» **Reading text**

Geographical data and knowledge management (OpenEarth)
Project Phase: all
Purpose: Software programme for the development and execution of models
Requirements: Programming skills
Relevant Software: OpenEarth, Python, Matlab, R
OpenEarth (www.openearth.nl) is a free and open source initiative to deal with data, models and tools in earth science & engineering projects. In current practice, research, consultancy and construction projects commonly spend a significant part of their budget to setup some basic infrastructure for data and knowledge management. Most of these efforts disappear again once the project is finished. As an alternative to these ad-hoc approaches, OpenEarth aims for a more continuous and cumulative approach to data & knowledge management. OpenEarth promotes, teaches and sustains project collaboration and skill sharing. As a result, research and consultancy projects no longer need to waste valuable resources by repeatedly starting from scratch. Rather they can build on the preserved efforts from countless projects before them.
Over many years Delft University of Technology and Deltares, together developed OpenEarth as a free and open source alternative to the project-by-project and institution-by-institution approaches to deal with data, models and tools (e.g Van Koningsveld et al. 2004). OpenEarth at its most abstract level represents the philosophy that data, models and tools should flow as freely and openly as possible across the artificial boundaries of projects and organizations (or at least departments). Put in practice OpenEarth exists only because there is a robust user community that works according to this philosophy (a bottom up approach). In its most concrete and operational form OpenEarth facilitates collaboration within its user community by providing an open ICT infrastructure, built from the best available open source components, in combination with a well-defined workflow, described in open protocols based as much as possible on widely accepted international standards.
OpenEarth as a whole (philosophy, user community, infrastructure and workflow) is the first comprehensive approach to handling data, models and tools that actually works in practice at a truly significant scale. It is implemented not only at its originally founding organizations Delft University of Technology and Deltares but also in a number of research programs with multiple partners. As a result OpenEarth is now carried by a rapidly growing user community that currently consists of more than 1000 users, of which over 100 developers made over 10.000 contributions. This community originates from tens of organizations from multiple countries. Together they share and co-develop thousands of tools, tera-bytes of data and numerous models (source code as well as model schematisations).

» **What to do**
1) According to the OpenEarth text, which two organizations together developed OpenEarth?
2) Using the OpenEarth text, explain in one to three sentences why research and consultancy projects no longer need to waste valuable resources by repeatedly starting from scratch.

» **Data**

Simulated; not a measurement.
{"formula": "AgAu2PS4", "space_group": "I222", "property": "band gap under pressure", "method": {"name": "r²SCAN+rVV10, from cells of slightly less and more volume with the shape and atoms relaxed, at 0 K", "program": "dft", "known_error": "In our tests of r²SCAN on nine mostly stiff crystals without moments, the gap's dE/d ln V was on average 1.0 eV from the measured one and its dE/dP 7 meV per GPa, though a soft crystal's error per GPa can be many times that."}, "notes": ["Its molecules, chains or layers are only weakly bound to one another, so the modulus, and any slope per GPa, is rough.", "The slopes leave out spin–orbit coupling, which can change them.", "The remaining notes are on the crystal's structure and ground state.", "r²SCAN+rVV10 puts Cu's and Ag's filled d levels too high, so such a compound's gap is typically 0.6 to 1.1 eV too narrow, and can close.", "With spin–orbit coupling a gap in r²SCAN+rVV10 is usually too narrow, so it needn't be nearer the real one than the gap without."], "caution": "Some of these results are doubtful; see the notes after them.", "values": {"gap_slope_with_pressure_meV_per_GPa": null, "gap_slope_with_log_volume_eV": null, "least_direct_gap_slope_with_log_volume_eV": 4.43, "hydrostatic_bulk_modulus_GPa": 27.0}, "structure": {"cell": {"a": 6.026, "b": 6.352, "c": 8.967}, "sites": [["Ag", "2a", 0, 0, 0], ["Au", "4h", 0.5, 0.2561, 0], ["P", "2d", 0, 0.5, 0], ["S", "8k", 0.1847, 0.3118, 0.8558]], "relaxed_in": "r²SCAN+rVV10", "starting_structure": "a calculated one from the Alexandria database"}, "ground_state": {"method": "r²SCAN+rVV10", "program": "dft", "energy_above_hull_meV_per_atom": 40, "band_gap_eV": 1.44, "band_gap_with_spin_orbit_eV": 1.3, "magnetic_order": "none"}, "notes_on_the_results": {"notes": ["With 2% less and more volume (steps of 0.02 in ln V), and the shape and atoms relaxed, the pressure changes by +0.58 and −0.50 GPa, which is a bulk modulus of 27.0 GPa. Each 1% of volume changes a by 0.07%, b by 0.27% and c by 0.66%.", "The r²SCAN+rVV10 gap changes by −96 meV when squeezed and by +81 meV when stretched. Those make no single slope, as the bottom of the conduction bands moves to another k-point when squeezed. The squeezed side alone gives a dE/d ln V of 4.78 eV and the stretched side 4.05, and neither counts as a result.", "The least direct gap changes by −90 meV when squeezed and by +87 meV when stretched, so its dE/d ln V is 4.43 eV and its dE/dP is −164.1 meV per GPa.", "A small strain leads to a lower energy, so the structure may be unstable, and these results are for it with its symmetry kept."]}, "run_times": {"this_property": ["r²SCAN+rVV10 relaxation in a fixed cell, 6 runs (8 atoms, 6×6×6 k-mesh): from 8 s (1 step) to 17 s (5 steps) on 16 vCPUs (AMD EPYC), summing to 69 s.", "r²SCAN+rVV10 single point with band energies, 3 runs (8 atoms, bands at 57 k-points): from 15 s (4×4×4 k-mesh) to 15 s (48 k-points) on 4 vCPUs (AMD EPYC), summing to 45 s.", "Together these used 21 vCPU-minutes."]}}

» **List of answers**
1) Delft University of Technology and Deltares.

2) OpenEarth promotes, teaches and sustains project collaboration and skill sharing. As a result, projects can build on the preserved efforts from countless projects before them.